Monday, October 31, 2016

Bear That In Mind, Part Two


My home is in the Granite area of Baltimore County. I have been here nearly thirty eight years.
Some people have not heard of it so I just tell them I am sort of southwest of Randallstown, very near the county line at the Patapsco River.

There is a road closure less than two miles from my house. Part of a retaining wall supporting a small section of Woodstock Road was washed away in the same storm that sent a devastating flood through Ellicott City in July. One detour route to Howard County has me traveling along Marriottsville road, crossing the Patapsco River further west. It is a rural and winding way through a quarry and past a gun club firing range. A section of the Patapsco River State Park, McKeldin area, is accessed from this road. There is a small but genuine rapid on the river here, maybe the only one, that is easy to get to.

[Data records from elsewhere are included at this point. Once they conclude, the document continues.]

Pt3Se2S6 (P1, triclinic) by PBEsol → electronic density of states near the Fermi level (within about 0.4 eV) 0.437 states/eV per atom, Hill-averaged shear modulus GH 38.46 GPa, Hill Young's modulus EH 99.54 GPa, highest Γ-point phonon frequency of the simulation cell 345.2 cm⁻¹, isotropic Poisson ratio (VRH) 0.294, longitudinal wave speed cL in a polycrystal 4.090 km/s
GeSe2 (P-3m1, trigonal) by LDA (remark: doubtful) → electronic density of states near the Fermi level (within about 0.4 eV) 0.353 states/eV per atom
AuIn (P4/nmm, tetragonal) by PBEsol → electronic density of states near the Fermi level (within about 0.4 eV) 0.288 states/eV per atom
Pt4Pd4MgCd (C2/m, monoclinic) by LAK → electronic density of states near the Fermi level (within about 0.4 eV) 0.898 states/eV per atom
Ta2Nb3VAsP5 (Cm) by r²SCAN → electronic density of states near the Fermi level (within about 0.4 eV) 0.265 states/eV per atom, E_mix (ref. Ta2Nb4AsP5 and Ta2V4AsP5, both Cm) 15.49 meV/atom
Hf10ZnCd (I4/mmm) by vdW-DF3-opt1 → electronic density of states near the Fermi level (within about 0.4 eV) 1.104 states/eV per atom
NiAgO2 (P2/m, monoclinic) by LDA → electronic density of states near the Fermi level (within about 0.4 eV) 0.478 states/eV per atom
Sc3RuPt2 (C2/m) by PBEsol (remark: doubtful: the cells may differ in a second way, such as a distortion that only some of them made, so their differences needn't come from the stated change) → electronic density of states near the Fermi level (within about 0.4 eV) 0.531 states/eV per atom
Ta5V (P4/mmm) by rev-vdW-DF2 → electronic density of states near the Fermi level (within about 0.4 eV) 1.412 states/eV per atom
Cs4Mg2Pb2As3P (Fmm2, orthorhombic), on the lattice of Cs4Mg2Cd2As3P by HSE06 → electronic density of states near the Fermi level (within about 0.4 eV) 0.141 states/eV per atom
Sr2Ir (Fm-3m) by LAK → electronic density of states near the Fermi level (within about 0.4 eV) 0.669 states/eV per atom
BaSrCuO2Se (I4/mmm, tetragonal), +1.5% biaxial strain in the (001) plane by HSE06 → electronic density of states near the Fermi level (within about 0.4 eV) 0.261 states/eV per atom, strain energy 5.369 meV/atom, half-trace of the in-plane stress tensor (compression negative) 2.906 GPa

Today's bear in mind thought has to do with a child of ancestors William Chew and Sidney Wynne. Daughter Ann, my 7th great grandmother, married a fellow by the name of Christopher Randall. Christopher and his brother Thomas apparently operated a tavern on what was then known as the Liberty turnpike, the beginnings of Randallstown, sometime in the early 1700s. Land deeds online indicate that he must have been prosperous since he acquired other parcels of land. One of special interest is "Good Fellowship", a land grant from Lord Baltimore, its patent even mentioning the falls of the Patapsco as a reference point in the survey. Has me wondering if the falls are the present day  rapids mentioned above. And if I may have hiked in his woods.

Woodstock is just across the bridge from Granite where there is a lovely old farm called Mount Pleasant, the home of "Patuxent Ranger" Thomas Browne and his descendants. It is now the Howard County Conservancy, an environmental education center. I have tramped through the farmland there. Acreage from "Good Fellowship" became part of Mount Pleasant. And I have learned how. Christopher's son Aquila was willed this land. Aquila married Margaret Browne, daughter of Thomas.

Unbelievable.
It seems I am spun from a spider's web of ancestral family relationships.
And, unbeknownst to me until just now, I returned to one of the cobwebs decades ago.